Webhooks come with their own vocabulary. This glossary covers 30 terms you'll encounter when building, debugging, and operating webhook integrations.
A
- At-Least-Once Delivery
- A delivery guarantee where the provider ensures every event is delivered at least once — but possibly more than once. Requires idempotent receivers.
B
- Backoff (Exponential)
- A retry strategy where each attempt waits longer than the previous: 1s, 2s, 4s, 8s. Prevents overwhelming a struggling server with rapid retries.
C
- Callback URL
- Another term for a webhook endpoint. The URL the provider will POST to when an event occurs.
- Circuit Breaker
- A pattern that stops calling a failing downstream service after a threshold of errors. Prevents cascading failures in webhook processing pipelines.
D
- Dead-Letter Queue (DLQ)
- A secondary queue or table where events land after exhausting all retry attempts. Used to preserve failed events for manual inspection.
- Delivery Attempt
- A single HTTP POST from the provider to your endpoint. One event may result in multiple delivery attempts if earlier attempts fail.
E
- Event
- A discrete occurrence on the provider's side that triggers a webhook. Each event has a type, ID, timestamp, and payload.
- Event ID
- A unique identifier for a specific event included in every webhook payload. Used to implement idempotency.
F–H
- Fanout
- Routing a single webhook event to multiple downstream handlers.
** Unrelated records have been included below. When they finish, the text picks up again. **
First-principles data

crystal, space group, method, result, measured
orthorhombic PbDy2S4, #62, HSE06, electronic contribution to the dielectric constant 6.69; lowest optical phonon frequency at Γ 12 cm⁻¹; maximum phonon frequency ω_max at Γ (with NAC) 341 cm⁻¹, -
AgZn2BO4, I-42m, r2SCANh, electronic contribution to the dielectric constant 4.01; lowest optical phonon frequency at Γ 89 cm⁻¹; maximum phonon frequency ω_max at Γ (with NAC) 994 cm⁻¹, -
RbNb2PS10, Pc, HSEsol, electronic contribution to the dielectric constant 4.87; lowest optical phonon frequency at Γ 23 cm⁻¹; maximum phonon frequency ω_max at Γ (with NAC) 659 cm⁻¹, -
protoenstatite (MgSiO3), -, r2SCAN0, electronic contribution to the dielectric constant 2.56; lowest optical phonon frequency at Γ 78 cm⁻¹; maximum phonon frequency ω_max at Γ (with NAC) 1192 cm⁻¹, "MgSiO3 (Pbca): electronic permittivity 2.76 (along a, 60 K, polarised infrared reflectance)"
cubic Nd2Sn2O7, #227, r²SCAN, electronic contribution to the dielectric constant 4.16; lowest optical phonon frequency at Γ 64 cm⁻¹; maximum phonon frequency ω_max at Γ (with NAC) 708 cm⁻¹, -
Gd2Mo3O12, C2/c, "HSE06, on the structure from r2SCAN+U+rVV10", electronic contribution to the dielectric constant 3.95, -
monoclinic Rb2ThMo3O12, #15, r2SCANh, electronic contribution to the dielectric constant 3.21; lowest optical phonon frequency at Γ 43 cm⁻¹; maximum phonon frequency ω_max at Γ (with NAC) 997 cm⁻¹, -
KTbPdO3, C2/m, HSE06, electronic contribution to the dielectric constant 4.27; lowest optical phonon frequency at Γ 74 cm⁻¹; maximum phonon frequency ω_max at Γ (with NAC) 799 cm⁻¹, -
tetragonal ordered In0.75Al0.25P, #121, HSEsol, electronic contribution to the dielectric constant 8.62; lowest optical phonon frequency at Γ 79 cm⁻¹; maximum phonon frequency ω_max at Γ (with NAC) 447 cm⁻¹, -
cubic MgMo2O7, #205, r2SCAN+U, electronic contribution to the dielectric constant 2.74; lowest optical phonon frequency 48 cm⁻¹; maximum phonon frequency ω_max at Γ (with NAC) 1015 cm⁻¹; refractive index for light polarised along the slowest principal axis 1.66; maximum principal-axis Born charge Z* for Mo 4.23 e, -
monoclinic BiScO4, #13, r2SCANh, electronic contribution to the dielectric constant 4.90; lowest optical phonon frequency at Γ 120 cm⁻¹; maximum phonon frequency ω_max at Γ (with NAC) 718 cm⁻¹, -
trigonal Bi2NiO6, #149, r2SCAN+U, electronic contribution to the dielectric constant 9.93; lowest optical phonon frequency at Γ 87 cm⁻¹; maximum phonon frequency ω_max at Γ (with NAC) 600 cm⁻¹; mean infrared-active phonon frequency 110 cm⁻¹, -
tetragonal Sc2MoO6, #136, r²SCAN, "electronic contribution to the dielectric constant 5.66; lowest optical phonon frequency at Γ 42 cm⁻¹; maximum phonon frequency ω_max at Γ (with NAC) 831 cm⁻¹; mean infrared-active phonon frequency 87 cm⁻¹; minimum principal static dielectric constant εs,min 43.3", -
monoclinic Sr2Ti3O8, #12, r²SCAN, electronic contribution to the dielectric constant 4.35; lowest optical phonon frequency at Γ 48 cm⁻¹; maximum phonon frequency ω_max at Γ (with NAC) 744 cm⁻¹, -
monoclinic Ca2InRuO6, #12, "HSE06, on the structure from r2SCAN", electronic contribution to the dielectric constant 5.06, -
PtGeS, Pca21, r²SCAN, electronic contribution to the dielectric constant 15.80; lowest optical phonon frequency 110 cm⁻¹; maximum phonon frequency ω_max at Γ (with NAC) 364 cm⁻¹; refractive index for light polarised along the slowest principal axis 4.01; average Born effective charge of Pt -2.16 e, -
tetragonal Zn4O3S, #121, r²SCAN, electronic contribution to the dielectric constant 4.91; lowest optical phonon frequency at Γ 113 cm⁻¹; maximum phonon frequency ω_max at Γ (with NAC) 523 cm⁻¹; mean infrared-active phonon frequency 346 cm⁻¹, -
Na2HgSiO4, I-42m, r²SCAN, electronic contribution to the dielectric constant 3.38; lowest optical phonon frequency at Γ 49 cm⁻¹; maximum phonon frequency ω_max at Γ (with NAC) 935 cm⁻¹; mean infrared-active phonon frequency 86 cm⁻¹, -
orthorhombic LiGdO2, #62, "HSE06, on the structure from r2SCAN+U", electronic contribution to the dielectric constant 3.52, -
orthorhombic Ca3CdO4, #65, r2SCAN0, electronic contribution to the dielectric constant 3.50; lowest optical phonon frequency at Γ 114 cm⁻¹; maximum phonon frequency ω_max at Γ (with NAC) 576 cm⁻¹, -
Ca2ZrO4, P4122, r2SCANh, electronic contribution to the dielectric constant 3.37; lowest optical phonon frequency at Γ 95 cm⁻¹; maximum phonon frequency ω_max at Γ (with NAC) 675 cm⁻¹, -
rhombohedral BiSbTe3, #160, r²SCAN, electronic contribution to the dielectric constant 29.45, -
columbite MgNb2O6, -, r²SCAN, electronic contribution to the dielectric constant 4.56; lowest optical phonon frequency at Γ 75 cm⁻¹; maximum phonon frequency ω_max at Γ (with NAC) 907 cm⁻¹, -
wadsleyite (Mg2SiO4), Imma, r²SCAN, electronic contribution to the dielectric constant 2.87; lowest optical phonon frequency at Γ 191 cm⁻¹; maximum phonon frequency ω_max at Γ (with NAC) 1042 cm⁻¹, -
orthorhombic RaCaDy4O8, #26, PBE0, electronic contribution to the dielectric constant 3.79; lowest optical phonon frequency at Γ 39 cm⁻¹; maximum phonon frequency ω_max at Γ (with NAC) 652 cm⁻¹, -
monoclinic Cu2CdSiSeS3, #8, r2SCANh, electronic contribution to the dielectric constant 6.49; lowest optical phonon frequency at Γ 58 cm⁻¹; maximum phonon frequency ω_max at Γ (with NAC) 533 cm⁻¹, -
cubic perovskite BaZrO3, -, r²SCAN, electronic contribution to the dielectric constant 4.48; lowest optical phonon frequency 104 cm⁻¹; maximum phonon frequency ω_max at Γ (with NAC) 691 cm⁻¹, electronic permittivity 4
orthorhombic TlTiTaO5, #62, r2SCANh, electronic contribution to the dielectric constant 4.66; lowest optical phonon frequency at Γ -16 cm⁻¹; maximum phonon frequency ω_max at Γ (with NAC) 960 cm⁻¹, -
CdIn2Se4, I-42m, r²SCAN, electronic contribution to the dielectric constant 6.80, -
orthorhombic InAsS3, #36, HSEsol, electronic contribution to the dielectric constant 8.38; lowest optical phonon frequency at Γ 29 cm⁻¹; maximum phonon frequency ω_max at Γ (with NAC) 370 cm⁻¹, -
rhombohedral CdMn2SnO6, #146, "HSE06, on the structure from r2SCAN", electronic contribution to the dielectric constant 7.12, -
rhombohedral TlSmTe2, #166, r2SCANh, electronic contribution to the dielectric constant 8.35; lowest optical phonon frequency at Γ 41 cm⁻¹; maximum phonon frequency ω_max at Γ (with NAC) 160 cm⁻¹, -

Common in enterprise architectures.
- HMAC
- Hash-based Message Authentication Code. Webhook providers use HMAC-SHA256 to sign payloads — verification proves the request came from them.
I
- Idempotency
- Property of an operation that produces the same result when applied multiple times. Idempotent webhook handlers process an event identically whether received once or ten times.
- Idempotency Key
- A unique value used to detect and skip duplicate requests. For webhooks, the event ID serves as the idempotency key.
- Ingestion
- The act of receiving and acknowledging webhook events. Good architectures decouple ingestion (fast) from processing (slow).
J–P
- Jitter
- Random delay added to retry intervals to prevent multiple clients from retrying simultaneously (thundering herd problem).
- Payload
- The data body of a webhook request — the JSON object describing the event.
- Polling
- The alternative to webhooks: periodically calling an API to check for new data. Less efficient and less timely than webhooks.
R
- Raw Body
- The request body as received over the wire, before any parsing. Signature verification must use the raw body.
- Replay
- Resending a previously received webhook event to your handler. Used in testing, incident recovery, and debugging.
- Retry
- A subsequent delivery attempt after a failed one. Providers retry with exponential backoff up to a defined window.
S–T
- Secret
- The shared symmetric key used to compute and verify HMAC signatures. Must be kept confidential.
- Signature
- A cryptographic hash of the request body computed using the shared secret. Included in a request header and verified by the receiver.
- Timestamp
- A field in some webhook signatures indicating when the event was signed. Receivers should reject events older than a few minutes to prevent replay attacks.
- Timing Attack
- A side-channel attack that infers secret values by measuring comparison time. Prevented by timing-safe comparison functions.
- Timeout
- The maximum time a provider waits for your server to respond before declaring delivery failed. Typically 5-30 seconds.
- Topic
- Another term for event type used by some providers (e.g., Shopify). Identifies the kind of event: orders/create, customers/update, etc.
W
- Webhook
- An HTTP callback — a POST request sent by a provider to a registered URL when a specific event occurs.
- Webhook Endpoint
- The URL on your server that receives webhook POST requests. Must be publicly accessible over HTTPS.
- Worker
- A background process that consumes events from a queue and performs the actual processing.